SOURCE EXTRACT:
>>>
Remember the rescinding of the Mexico City Policy? Here are the direct results of that action.
WARSAW, March 9, 2009 (LifeSiteNews.com) - The International Planned Parenthood Foundation (IPPF) has wasted little time in putting to use the millions of taxpayer dollars that have been made available to it by President Obama's decision to rescind the Mexico City Policy, which forbade U.S. funds from going to organizations that promote or perform abortions overseas.
In a letter advocating a series of Women's Day marches in Poland which took place yesterday and which were advertised with the words "Come and Join Us Because ... Poland is Ill," the IPPF urged support for the pro-contraception, pro-abortion and pro-homosexual agenda of the marchers.
The Women's Day event "has become a grassroots democratic movement," the "biggest demonstration of women's rights supporters," says the IPPF. According to the organization, last year Women's Day marches in cities around the country attracted some 4,000 participants.
<<<
WHAT THE EXERCISE ASKS: According to the article on the International Planned Parenthood Foundation and the Women's Day marches in Poland, about how many participants did last year's marches attract?

SOURCE DATA:
>>>
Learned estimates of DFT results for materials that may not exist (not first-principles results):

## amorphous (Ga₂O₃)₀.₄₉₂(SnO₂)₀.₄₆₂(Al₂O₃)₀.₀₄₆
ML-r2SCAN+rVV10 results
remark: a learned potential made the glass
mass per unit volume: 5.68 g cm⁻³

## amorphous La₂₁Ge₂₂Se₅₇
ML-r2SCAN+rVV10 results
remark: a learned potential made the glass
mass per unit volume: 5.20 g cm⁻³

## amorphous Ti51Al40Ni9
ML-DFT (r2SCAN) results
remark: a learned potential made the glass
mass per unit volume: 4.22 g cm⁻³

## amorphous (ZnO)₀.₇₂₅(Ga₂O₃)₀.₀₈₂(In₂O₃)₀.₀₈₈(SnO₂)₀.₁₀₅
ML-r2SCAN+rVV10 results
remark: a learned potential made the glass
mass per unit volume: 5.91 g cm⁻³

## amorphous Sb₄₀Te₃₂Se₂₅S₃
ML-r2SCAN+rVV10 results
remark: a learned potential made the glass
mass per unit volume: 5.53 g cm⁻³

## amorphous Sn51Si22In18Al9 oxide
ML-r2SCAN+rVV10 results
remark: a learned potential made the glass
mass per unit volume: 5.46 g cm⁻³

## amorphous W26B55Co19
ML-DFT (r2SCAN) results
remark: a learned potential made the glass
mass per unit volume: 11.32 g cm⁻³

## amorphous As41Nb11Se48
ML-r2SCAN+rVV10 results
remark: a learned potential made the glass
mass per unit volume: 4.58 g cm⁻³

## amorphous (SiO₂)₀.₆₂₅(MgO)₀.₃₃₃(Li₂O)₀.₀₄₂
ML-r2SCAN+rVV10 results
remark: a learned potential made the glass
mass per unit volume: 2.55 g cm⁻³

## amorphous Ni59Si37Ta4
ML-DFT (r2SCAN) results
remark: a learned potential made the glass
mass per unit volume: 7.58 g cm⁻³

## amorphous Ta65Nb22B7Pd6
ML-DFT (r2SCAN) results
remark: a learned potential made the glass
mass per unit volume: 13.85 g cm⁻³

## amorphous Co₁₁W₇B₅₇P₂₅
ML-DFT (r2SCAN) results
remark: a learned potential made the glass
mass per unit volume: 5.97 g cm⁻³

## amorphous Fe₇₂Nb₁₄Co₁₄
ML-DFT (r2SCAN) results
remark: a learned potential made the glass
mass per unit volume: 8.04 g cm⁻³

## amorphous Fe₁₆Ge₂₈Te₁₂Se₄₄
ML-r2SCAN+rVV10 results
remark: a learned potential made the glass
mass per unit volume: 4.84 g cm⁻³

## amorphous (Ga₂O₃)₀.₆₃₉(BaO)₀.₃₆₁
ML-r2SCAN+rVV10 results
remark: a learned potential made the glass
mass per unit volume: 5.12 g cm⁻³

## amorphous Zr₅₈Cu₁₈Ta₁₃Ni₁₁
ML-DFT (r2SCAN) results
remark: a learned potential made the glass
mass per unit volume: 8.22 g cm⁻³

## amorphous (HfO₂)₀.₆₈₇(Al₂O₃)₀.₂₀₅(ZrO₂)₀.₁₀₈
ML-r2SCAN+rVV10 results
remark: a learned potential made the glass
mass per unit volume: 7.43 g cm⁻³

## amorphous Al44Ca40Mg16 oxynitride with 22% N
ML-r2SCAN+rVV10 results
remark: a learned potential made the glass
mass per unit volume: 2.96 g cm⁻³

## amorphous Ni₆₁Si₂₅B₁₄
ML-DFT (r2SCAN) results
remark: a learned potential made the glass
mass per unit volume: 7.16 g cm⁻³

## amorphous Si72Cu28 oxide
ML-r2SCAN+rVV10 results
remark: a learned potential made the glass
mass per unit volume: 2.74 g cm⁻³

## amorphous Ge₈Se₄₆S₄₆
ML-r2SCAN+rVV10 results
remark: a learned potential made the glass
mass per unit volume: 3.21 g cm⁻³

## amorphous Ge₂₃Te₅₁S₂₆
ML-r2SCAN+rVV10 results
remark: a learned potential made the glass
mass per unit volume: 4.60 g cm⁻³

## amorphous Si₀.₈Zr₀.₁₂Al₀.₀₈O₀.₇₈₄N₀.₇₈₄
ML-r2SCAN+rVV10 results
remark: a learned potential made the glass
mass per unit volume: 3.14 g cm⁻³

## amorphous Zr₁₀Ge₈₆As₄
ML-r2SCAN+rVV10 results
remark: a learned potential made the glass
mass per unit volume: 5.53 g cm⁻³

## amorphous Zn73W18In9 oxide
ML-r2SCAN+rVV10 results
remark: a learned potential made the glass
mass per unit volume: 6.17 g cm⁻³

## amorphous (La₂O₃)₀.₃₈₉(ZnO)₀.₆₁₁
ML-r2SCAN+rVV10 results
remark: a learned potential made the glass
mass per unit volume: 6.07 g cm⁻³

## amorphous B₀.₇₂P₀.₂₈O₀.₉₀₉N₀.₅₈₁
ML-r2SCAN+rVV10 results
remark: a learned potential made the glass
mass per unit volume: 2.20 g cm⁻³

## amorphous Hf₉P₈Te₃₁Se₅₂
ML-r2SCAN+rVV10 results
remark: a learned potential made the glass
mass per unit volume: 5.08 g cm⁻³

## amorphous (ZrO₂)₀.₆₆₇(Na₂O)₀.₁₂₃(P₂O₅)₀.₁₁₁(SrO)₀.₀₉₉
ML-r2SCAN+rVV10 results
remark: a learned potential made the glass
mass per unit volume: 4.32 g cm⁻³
<<<
>>>
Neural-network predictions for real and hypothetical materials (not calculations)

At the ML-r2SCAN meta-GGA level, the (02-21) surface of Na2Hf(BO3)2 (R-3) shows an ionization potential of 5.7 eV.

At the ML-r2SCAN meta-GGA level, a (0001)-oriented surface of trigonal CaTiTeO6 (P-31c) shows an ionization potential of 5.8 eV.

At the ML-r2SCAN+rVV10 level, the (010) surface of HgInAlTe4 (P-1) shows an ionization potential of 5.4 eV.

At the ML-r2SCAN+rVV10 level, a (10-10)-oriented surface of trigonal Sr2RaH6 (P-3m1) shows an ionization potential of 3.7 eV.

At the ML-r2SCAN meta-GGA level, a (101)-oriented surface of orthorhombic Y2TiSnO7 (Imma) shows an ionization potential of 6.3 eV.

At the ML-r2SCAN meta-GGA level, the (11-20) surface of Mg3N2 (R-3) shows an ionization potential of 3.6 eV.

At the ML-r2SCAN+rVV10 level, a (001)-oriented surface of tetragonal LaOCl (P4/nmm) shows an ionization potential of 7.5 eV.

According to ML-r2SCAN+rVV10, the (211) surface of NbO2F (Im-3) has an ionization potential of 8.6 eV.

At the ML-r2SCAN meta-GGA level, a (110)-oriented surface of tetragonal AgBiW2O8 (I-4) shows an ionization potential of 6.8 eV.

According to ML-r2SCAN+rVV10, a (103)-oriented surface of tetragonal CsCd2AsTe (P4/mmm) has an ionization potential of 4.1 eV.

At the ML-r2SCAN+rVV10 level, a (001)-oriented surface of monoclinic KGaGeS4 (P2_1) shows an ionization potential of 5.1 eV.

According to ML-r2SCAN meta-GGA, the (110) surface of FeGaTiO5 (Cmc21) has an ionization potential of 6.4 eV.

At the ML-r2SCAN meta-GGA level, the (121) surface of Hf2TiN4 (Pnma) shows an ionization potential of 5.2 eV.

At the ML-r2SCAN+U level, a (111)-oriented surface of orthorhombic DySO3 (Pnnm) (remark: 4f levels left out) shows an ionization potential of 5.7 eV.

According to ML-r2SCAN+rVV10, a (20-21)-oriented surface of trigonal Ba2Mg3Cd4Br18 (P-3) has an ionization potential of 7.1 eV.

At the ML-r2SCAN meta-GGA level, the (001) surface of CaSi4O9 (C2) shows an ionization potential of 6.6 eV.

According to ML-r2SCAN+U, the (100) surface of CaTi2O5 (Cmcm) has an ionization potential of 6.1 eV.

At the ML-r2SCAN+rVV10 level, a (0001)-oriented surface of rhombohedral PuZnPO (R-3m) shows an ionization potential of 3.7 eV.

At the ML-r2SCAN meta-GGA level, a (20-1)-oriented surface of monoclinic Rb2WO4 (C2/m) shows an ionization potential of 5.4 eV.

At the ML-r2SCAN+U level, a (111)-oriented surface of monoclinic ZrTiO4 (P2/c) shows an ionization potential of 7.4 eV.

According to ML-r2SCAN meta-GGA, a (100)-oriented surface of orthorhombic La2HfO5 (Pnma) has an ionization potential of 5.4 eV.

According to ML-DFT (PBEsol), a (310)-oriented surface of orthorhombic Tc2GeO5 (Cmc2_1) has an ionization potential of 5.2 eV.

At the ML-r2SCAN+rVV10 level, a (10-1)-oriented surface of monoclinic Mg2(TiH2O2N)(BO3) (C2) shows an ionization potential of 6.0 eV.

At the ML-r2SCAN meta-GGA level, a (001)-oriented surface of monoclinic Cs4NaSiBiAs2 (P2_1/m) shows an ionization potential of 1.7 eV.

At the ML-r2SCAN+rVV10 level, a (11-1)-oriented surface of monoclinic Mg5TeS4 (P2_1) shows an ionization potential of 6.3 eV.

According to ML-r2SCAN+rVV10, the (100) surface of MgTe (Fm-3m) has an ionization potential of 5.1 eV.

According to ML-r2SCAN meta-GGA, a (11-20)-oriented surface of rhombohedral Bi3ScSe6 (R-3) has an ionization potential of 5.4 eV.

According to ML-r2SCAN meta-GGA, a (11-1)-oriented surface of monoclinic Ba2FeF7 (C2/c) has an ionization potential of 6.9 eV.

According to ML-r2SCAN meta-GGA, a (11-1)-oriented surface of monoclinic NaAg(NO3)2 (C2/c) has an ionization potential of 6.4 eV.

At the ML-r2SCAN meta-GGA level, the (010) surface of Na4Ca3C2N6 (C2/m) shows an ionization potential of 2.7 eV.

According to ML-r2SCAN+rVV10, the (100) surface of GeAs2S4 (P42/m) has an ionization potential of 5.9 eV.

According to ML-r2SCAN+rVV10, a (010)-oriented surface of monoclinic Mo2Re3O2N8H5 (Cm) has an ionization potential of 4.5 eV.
<<<
EXERCISE OUTPUT: Some 4,000 participants.